Smotrich has a history of making inflammatory statements against Palestinians, Arab citizens of Israel, non-Orthodox Jews, and the LGBTQ community, including once declaring himself a “proud homophobe.” In 2021, he said David Ben-Gurion, Israel’s first prime minister, should have “finished the job” and kicked all Arabs out of the country when it was founded. Earlier that same year, he said members of Israel’s Arab minority communities were citizens “for now at least.”

Earlier this month, the minister — a senior figure in Prime Minister Benjamin Netanyahu’s hardline coalition — stirred international outrage with a call to “wipe out” a Palestinian town in the West Bank following a deadly Palestinian terror attack that killed two Israeli brothers. He later backtracked the comment and apologized.
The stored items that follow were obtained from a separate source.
Learned estimates of DFT results for materials that may not exist:

Crystal & Space group & Case & Functional & Remark & Result \\
\hline
orthorhombic BiBaNa & Pnma, orthorhombic & - & ML-r2SCAN, quasi-harmonic to first order & - & mean linear thermal expansion coefficient at 300 K from r2SCAN 20.8 10⁻⁶/K \\
C (111) [Fd-3m] covered by CoGa (110) [Pm-3m], lattice match 3 & - & - & ML-r2SCAN+rVV10 with HSE06 band edges & this method failed a lab check & electron injection barrier 4.35 eV \\
hexagonal Ag$_{6}$CoZnNb$_{3}$Li$_{3}$(10-10) surface & P-6m2, hexagonal & - & ML-r2SCAN & - & electron work function 3.71 eV \\
melt-quenched amorphous (TeO$_{2}$)$_{0.82}$(ZnO)$_{0.12}$(GeO$_{2}$)$_{0.06}$ & - & - & ML-r2SCAN & a learned potential made the glass & static dielectric constant ε$_{0}$ 20.3 \\
orthorhombic Pd$_{6}$Ni$_{2}$Te(114) surface & Immm, orthorhombic & - & ML-RPBE & - & ΔE_N (RPBE) 0.58 eV \\
Au(111) on SnO2(101) (rutile structure) & - & - & ML-r2SCAN+rVV10 with HSE06 band edges & - & electron injection barrier 0.12 eV \\
Ge$_{0.625}$Si$_{0.375}$/Ge$_{0.90625}$Si$_{0.09375}$ heterojunction, coherently strained to (001)-oriented Si$_{0.375}$Ge$_{0.625}$ & - & - & ML-HSE06+SOC & this method failed a lab check & conduction band step from Si$_{0.375}$Ge$_{0.625}$ to Si$_{0.09375}$Ge$_{0.90625}$ 0.15 eV \\
tetragonal Bi$_{2}$O$_{2}$BrCl & P4/nmm, tetragonal & - & ML-r2SCAN & - & electronic contribution to the dielectric constant 5.69 \\
Cu3Au(111) on V-ended V3Si(111) (A15 structure) & - & - & ML-r2SCAN+rVV10 & this method failed a lab check & separation work 3.35 J/m² \\
melt-quenched amorphous (Bi$_{2}$O$_{3}$)$_{0.5}$(Ta$_{2}$O$_{5}$)$_{0.43}$(Nb$_{2}$O$_{5}$)$_{0.07}$ & - & - & ML-r2SCAN+rVV10 & a learned potential made the glass & Young's modulus (Y) 66 GPa \\
melt-quenched amorphous (P$_{2}$O$_{5}$)$_{0.852}$(SiO$_{2}$)$_{0.148}$ & - & - & ML-r2SCAN & a learned potential made the glass & static dielectric constant ε$_{0}$ 5.14 \\
crystalline TiAlN$_{2}$ deposited on Al$_{2}$O$_{3}$, with 2 interfacial O atoms per nm² & - & - & ML-r2SCAN & a learned potential made the glass & work of adhesion W$_{ad}$ for rigid separation 3.33 J/m² \\
monoclinic PaKRb$_{2}$S$_{4}$(001) surface & P2/m, monoclinic & - & ML-RPBE & - & ΔE_H (RPBE) 0.66 eV \\
TiNi on O-terminated diamond(110) & - & - & ML-r2SCAN with HSE06 band edges & this method failed a lab check & electron injection barrier 3.10 eV \\
orthorhombic Cr$_{10}$NaP$_{8}$ & Pmn2$_{1}$, orthorhombic & - & ML-r2SCAN & - & intrinsic resistivity at 300 K 155 μΩ·cm \\
a-Fe$_{76}$W$_{8}$Co$_{4}$B$_{12}$ (at.%) & - & - & ML-r2SCAN & a learned potential made the glass & formation energy 0.14 eV per atom \\
tetragonal Cd$_{4}$Rh$_{2}$K & P4$_{2}$/mnm, tetragonal & - & ML-PBEsol & - & bulk modulus K 67 GPa \\
amorphous Si0.8Sr0.2O1.8 on 4H-SiC & - & - & ML-r2SCAN with hybrid band edges & a learned potential made the glass; this method failed a lab check & conduction band step from 4H-SiC to Si$_{0.8}$Sr$_{0.2}$O$_{1.8}$ 2.42 eV \\
Pb$_{0.5}$Ca$_{0.5}$ZrO$_{3}$/PbTi$_{0.75}$Zr$_{0.25}$O$_{3}$ heterojunction, coherently strained to (001)-oriented Ba$_{0.5}$Sr$_{0.5}$Zr$_{0.75}$Hf$_{0.25}$O$_{3}$ & - & - & an ML model of a dielectric-dependent hybrid+SOC & this method failed a lab check & valence band step from PbZr$_{0.25}$Ti$_{0.75}$O$_{3}$ to Ca$_{0.5}$Pb$_{0.5}$ZrO$_{3}$ -0.03 eV \\
Au5Ge & Cmmm & (111) surface & ML-PBEsol & - & surface energy γ 0.83 J/m² \\
LiBa2CaLaSi2N6 & Cc & (50-2) surface & ML-r2SCAN & - & valence band maximum below the vacuum level 2.19 eV \\
BaO (100) [Fm-3m] covered by Al (100) [Fm-3m] & - & - & ML-r2SCAN+rVV10 with HSE06 band edges & this method failed a lab check & electron injection barrier 0.41 eV \\
Zn deposited on Al$_{2}$O$_{3}$, with 4.5 interfacial O atoms per nm² & - & - & ML-r2SCAN & a learned potential made the glass & work of adhesion W$_{ad}$ for rigid separation 2.53 J/m² \\
melt-quenched amorphous Si$_{0.58}$Y$_{0.33}$Sc$_{0.09}$O$_{1.369}$N$_{0.28}$ & - & - & ML-r2SCAN & a learned potential made the glass & estimated band gap E$_{g}$ including band-tail states 3.75 eV \\
monoclinic NbS$_{3}$ & P2$_{1}$/c, monoclinic & Br$_\text{S}$ & ML-r2SCAN+rVV10 with HSE06 band edges & further charges may be stable & charge-state transition level (0/-1) referenced to the VBM 0.66 eV \\
triclinic SiAg$_{2}$Sn$_{3}$Hg$_{4}$S$_{13}$ & P1, triclinic & - & ML-r2SCAN & - & bulk modulus K 32.1 GPa \\
Sr3TlN & Pm-3m & (111) surface & ML-r2SCAN+rVV10 & - & electron work function 3.05 eV \\
SnBi2Mo3O13 & P21/c & - & ML-r2SCAN+rVV10 & - & estimated electronic band gap 2.08 eV \\
monoclinic MgSc$_{3}$Ca & C2/m, monoclinic & - & ML-r2SCAN & - & estimated electronic band gap 0.00 eV \\
Ag$_{0.5}$K$_{0.5}$NbO$_{3}$/BaGe$_{0.75}$Ti$_{0.25}$O$_{3}$ heterojunction, coherently strained to (001)-oriented SrTiO$_{3}$ & - & - & an ML model of a dielectric-dependent hybrid+SOC & this method failed a lab check & conduction band step from K$_{0.5}$Ag$_{0.5}$NbO$_{3}$ to BaTi$_{0.25}$Ge$_{0.75}$O$_{3}$ 0.51 eV \\
Al0.1875Ga0.8125As/In0.125Al0.875P on GaAs(001) & - & - & ML-HSE06+SOC & this method failed a lab check & valence band step from In$_{0.125}$Al$_{0.875}$P to Al$_{0.1875}$Ga$_{0.8125}$As 0.76 eV \\
hexagonal ordered CaSe$_{0.5}$S$_{0.5}$ & P-6m2, hexagonal & - & ML-r2SCAN & - & electronic contribution to the dielectric constant 4.80 \\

His comments Sunday came hours after Israeli and Palestinian Authority delegations met for a relatively rare albeit low-stakes regional summit in Sharm el-Sheikh, Egypt, where they recommitted to de-escalating tensions days before the start of the Muslim holy month of Ramadan.

The meeting, with accompanying delegations from the United States, Jordan and Egypt, was a follow-up to a similar gathering held in Aqaba, Jordan, last month — the first such high-level confab of Israeli and Palestinian leaders in years. The sides have agreed to meet for a third time next month.